Overall, for the quality at this price, it’s a great unit to pick up if you can!
You can buy the Focusrite Scarlett 2i2 (3rd Gen) here through my Amazon Affiliate link, where I’ll get a commission from Amazon at no extra cost to yourself.
SSL 2 USB 2.0 Audio Interface
Solid State Logic are a big player in the music production technology industry and are famous for the character that their devices give to the overall sound of the recording, known as the “SSL Sound”.
SSL states that the SSL 2 has “2 SSL designed microphone preamps”, but don’t go on to specify anything about their design. The reason I have included them in this list, however, is for the onboard “4K” switches.
The 4K switch, named after the renowned SSL 4000-series console, engages a circuit that adds some analogue character to your signal. Whilst not a preamp, it does shape the character of the sound, which I’m guessing is what you’re looking for from this article!
SSL say that the 4K adds a high-frequency boost along with a subtle harmonic distortion to give your sound a warm, analogue feel.
You can see this clearly demonstrated in this video here: https://youtu.be/enH6IdKqnRY?t=259
The SSL 2 retails for $199.99 which is right up against the $200 budget. For the full budget, you’re certainly getting your money’s worth in terms of
There aren’t too many other features with the SSL 2, however, I’d argue that the 4K switch is enough of an added bonus at this price range.
To have an SSL product as such an affordable price, and with this level of quality, would have been unheard of several years ago. The SSL 2 is a great device for music producers who are looking to really craft an analogue sound, be it from a vocal performance or synthesizer.
You can buy the SSL 2 here through my Amazon Affiliate link, where I’ll get a commission from Amazon at no extra cost to yourself.
You should now have a better idea about which audio interface has the best preamps for under $200, and have hopefully found the right audio interface for you!
From a preamp perspective, they will all give you a clean and clear signal for your audio music production needs. In terms of character, the Audient iD4, Focusrite Scarlett 2i2 (3rd Gen), and SSL 2 all offer the ability to subtly shape your sound in different ways.
Perhaps surprisingly, I recommend the Steinberg UR22C. In my opinion, the functionality and quality is just incredible considering the price. That being said, I really do love the sound of the SSL 2 with the 4K switch engaged!
What do you think?
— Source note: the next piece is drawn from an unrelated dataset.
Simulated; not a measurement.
{"material": "Immm K₂PtS₂(001) on I4₁/amd TiO₂(101)", "family": "junctions of semiconductors and insulators", "design": {"substrate": "TiO2 I4_1/amd", "film": "K2PtS2", "fit": 1}, "method": "One abrupt interface between two stoichiometric slabs in vacuum, at 0 K, with the film strained to the substrate. Indices are on the axes of each space group's standard setting. Each crystal was relaxed beforehand in r²SCAN+rVV10 in VASP. The learned potential PET-MAD ranked its faces and endings, and with D3 chose the arrangement, and but for magnetic metals and some other magnets set the film's thinning and inner displacements and each slab's far face, which DFT holds as they are. r²SCAN+rVV10 in our DFT code (PAW, 480 eV, dipole correction) relaxed up to 6 Å on each side of the interface, and the same atoms of each slab alone, for up to three pairs of endings. The values are those of the pair with the highest work of separation less the cost of its two cuts, which is the potential's less what the bare slabs gain in DFT. Band edges are those of the unstrained bulk crystals in HSE06, plus any spin–orbit shift from r²SCAN in VASP, lined up by the atoms' potentials in each slab's middle, and followed to the interface along any field there.", "check_against_measurements": {"summary": "The valence offsets were compared with published measurements on 103 pairs, whatever face was measured, and the conduction offsets on 40, many of them derived from measured gaps. They were 0.91 and 0.93 eV off (root mean square). Half of the valence offsets were within 0.38 eV, but 19 missed by over 1 eV, and the worst by 3.9 eV. Sorted afterwards, those with a face that is said to be made neutral by a partly filled plane, or with a warning of a field, did no better than predicting no change, and those with a gap of over 6 eV were about 1.2 eV off. The work and the dipole are unchecked. About a fifth of the library was added after this comparison: most of its magnets, ordered alloys and semimetals, every crystal of over 24 atoms, and those with Pr, Nd or a noble gas.", "properties": {"valence offset": {"bar": "missed, with a mean error in a change of 0.92 eV, against a bar of 0.35 and 1.76 for predicting no change", "least_change_taken_as_resolved": "0.95 eV"}, "conduction offset": {"bar": "missed, with a mean error in a change of 0.70 eV, against a bar of 0.35 and 1.42 for predicting no change", "least_change_taken_as_resolved": "0.95 eV"}}}, "known_limit": "Our DFT code often warns that a k-mesh, which is shifted off Γ, lacks the crystal's symmetry. For 107 bulk crystals with that warning, the HSE06 gaps were within 0.1 eV of VASP's. Its effect on the slabs is untested.", "warnings": ["Nothing tests how far the two crystals would react in time, or whether this interface could be grown. Other faces, endings or oxygen contents can give very different values."], "caution": "Some of these results are doubtful; see the notes after them.", "substrate": {"formula": "TiO2", "space_group": "I4_1/amd", "lattice_lengths_A": [3.785, 3.785, 9.516], "face": "(101)", "cells_in_the_ending": 1, "outer_planes_before_relaxing": "O, TiO at 0.8 Å, TiO at 1.5 Å, O at 2.3 Å", "on_the_relaxed_bare_face": "each element's outermost atom lies at a depth of 0.0 Å for O and 0.8 Å for Ti", "hse06_gap_eV": 3.59, "r2scan_rvv10_gap_without_spin_orbit_coupling_eV": 2.48, "spin_orbit_coupling_included": false, "bare_ionisation_energy_eV": 8.53, "bare_electron_affinity_eV": 4.94}, "film": {"formula": "K2PtS2", "space_group": "Immm", "lattice_lengths_A": [3.61, 7.057, 9.307], "face": "(001)", "cells_in_the_ending": 1, "outer_planes_before_relaxing": "K, PtS₂ at 1.8 Å", "on_the_relaxed_bare_face": "each element's outermost atom lies at a depth of 0.0 Å for K, 1.5 Å for S and 1.5 Å for Pt", "note": "The lattice lengths are the unstrained crystal's, and the bare levels the strained film's.", "hse06_gap_eV": 2.4, "r2scan_rvv10_gap_without_spin_orbit_coupling_eV": 1.49, "spin_orbit_coupling_included": true, "bare_ionisation_energy_eV": 2.69, "bare_electron_affinity_eV": 0.29}, "fit": "3 cells of K₂PtS₂(001) on 4 of TiO₂(101), with [100] along [010], in 77.5 Å² and 219 atoms; the film is strained by +4.9% and −3.2% in the plane and +0.0% along its normal", "values": {"valence_offset_eV": 3.01, "conduction_offset_eV": 1.82, "work_of_separation_J_per_m2": 0.48, "shortest_distance_across_A": 2.63, "interface_dipole_eV": -2.83, "alignment": "staggered (type II), with the lower conduction edge in TiO₂ and the higher valence edge in K₂PtS₂"}, "standard_errors": {"valence_offset_eV": 0.2, "conduction_offset_eV": 0.2, "interface_dipole_eV": 0.2}, "definitions": {"valence_offset_eV": "The film's valence edge less the substrate's.", "conduction_offset_eV": "The film's conduction edge less the substrate's.", "work_of_separation_J_per_m2": "The energy to part the interface into two relaxed slabs, with the film still strained.", "shortest_distance_across_A": "The shortest distance between an atom of the substrate and one of the film.", "interface_dipole_eV": "How far joining raises the film's levels against the substrate's, from where a common vacuum level puts them.", "standard_errors": "Rough allowances for tied endings, a field in a slab, charge in r²SCAN's bands or a semimetal's gap on the k-mesh. They aren't statistical, and leave out the method's own error."}, "search": ["the learned potential PET-MAD, with D3's dispersion, relaxed 32 placings, and has a work of separation of 0.64 J/m² for this one", "TiO₂ ends, before relaxing and in one cell of its face, in O, TiO at 0.8 Å, TiO at 1.5 Å, O at 2.3 Å", "K₂PtS₂ ends, before relaxing and in one cell of its face, in K, PtS₂ at 1.8 Å"], "other_endings": [], "bonding": "shortest distance across 2.63 Å (K–O, the film's atom first); contacts within 1.17 times their covalent radii and 0.7 Å of both atoms' shortest: K–O 6.4 per nm² at 2.63–3.01 Å, K–Ti 1.3 per nm² at 3.26 Å", "structure": {"cell_A": [[3.785, 0.0, 0.0], [0.0, 20.483, 0.0], [0.0, 0.0, 57.6]], "symbols": "O Ti O O Ti O O Ti O O Ti O O Ti O O Ti O O Ti O O Ti O O Ti O O Ti O O Ti O O Ti O O Ti O O Ti O O Ti O O Ti O O Ti O O Ti O O Ti O O Ti O O Ti O O Ti O O Ti O O Ti O O Ti O O Ti O O Ti O O Ti O O Ti O O Ti O O Ti O O Ti O O Ti O O Ti O O Ti O O Ti O O Ti O O Ti O O Ti O O Ti O O Ti O O Ti O O Ti O O Ti O O Ti O O Ti O O Ti O O Ti O K Pt S S K K Pt S S K K Pt S S K K Pt S S K K Pt S S K K Pt S S K K Pt S S K K Pt S S K K Pt S S K K Pt S S K K Pt S S K K Pt S S K K Pt S S K K Pt S S K K Pt S S K", "substrate_atoms": 144, "positions_from_the_learned_potential_A": [[3.78, 0.95, 6.87], [3.78, 2.56, 7.73], [1.89, 3.06, 7.51], [3.78, 4.52, 8.28], [1.88, 4.89, 8.3], [3.78, 1.63, 9.24], [1.89, 4.5, 10.34], [0.0, 1.14, 11.13], [1.89, 1.54, 11.26], [3.79, 3.02, 11.81], [1.89, 3.39, 11.96], [3.79, 0.11, 12.69], [1.89, 3.05, 13.86], [1.89,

Get in contact here and let me know what you’re thinking of picking up!
What is a preamp in an Audio Interface?
A preamp, short for “pre-amplifier”, is a device that increases the amplitude of a signal to a line level, which makes the signal sound stronger and clearer.
In an audio interface, the preamp is built into the device and is used to increase low level signals, as well as giving colour to certain sounds, though these units generally come at more expense.
Do I need a dedicated preamp?
In most cases, you do not need a dedicated preamp as audio interfaces and audio mixers have built in preamps. If you are looking for a certain tonal characteristic, then a dedicated preamp may be the right choice for you.
What is the difference between a Class-A and a Class-B preamp?
A “Class-A” preamp is designed to process the entire waveform of the incoming signal, whereas a Class-B preamp processes either the positive or negative polarity of the signal. This means that a single Class-A preamp can be used to process a full signal, whereas 2 Class-B preamps would be required to achieve the same goal.
Due to this, Class-A preamps are considered to have a superior sound quality as Class-B preamps can have distortion based on how the signal is processed.
What is the difference between a discrete and integrated preamp?
A discrete preamp is a preamp that has been constructed with individual components (such as transistors, resistors, etc), whereas an integrated preamp is a preamp that has been constructed using a microchip that has been programmed to process the incoming signal in a certain way.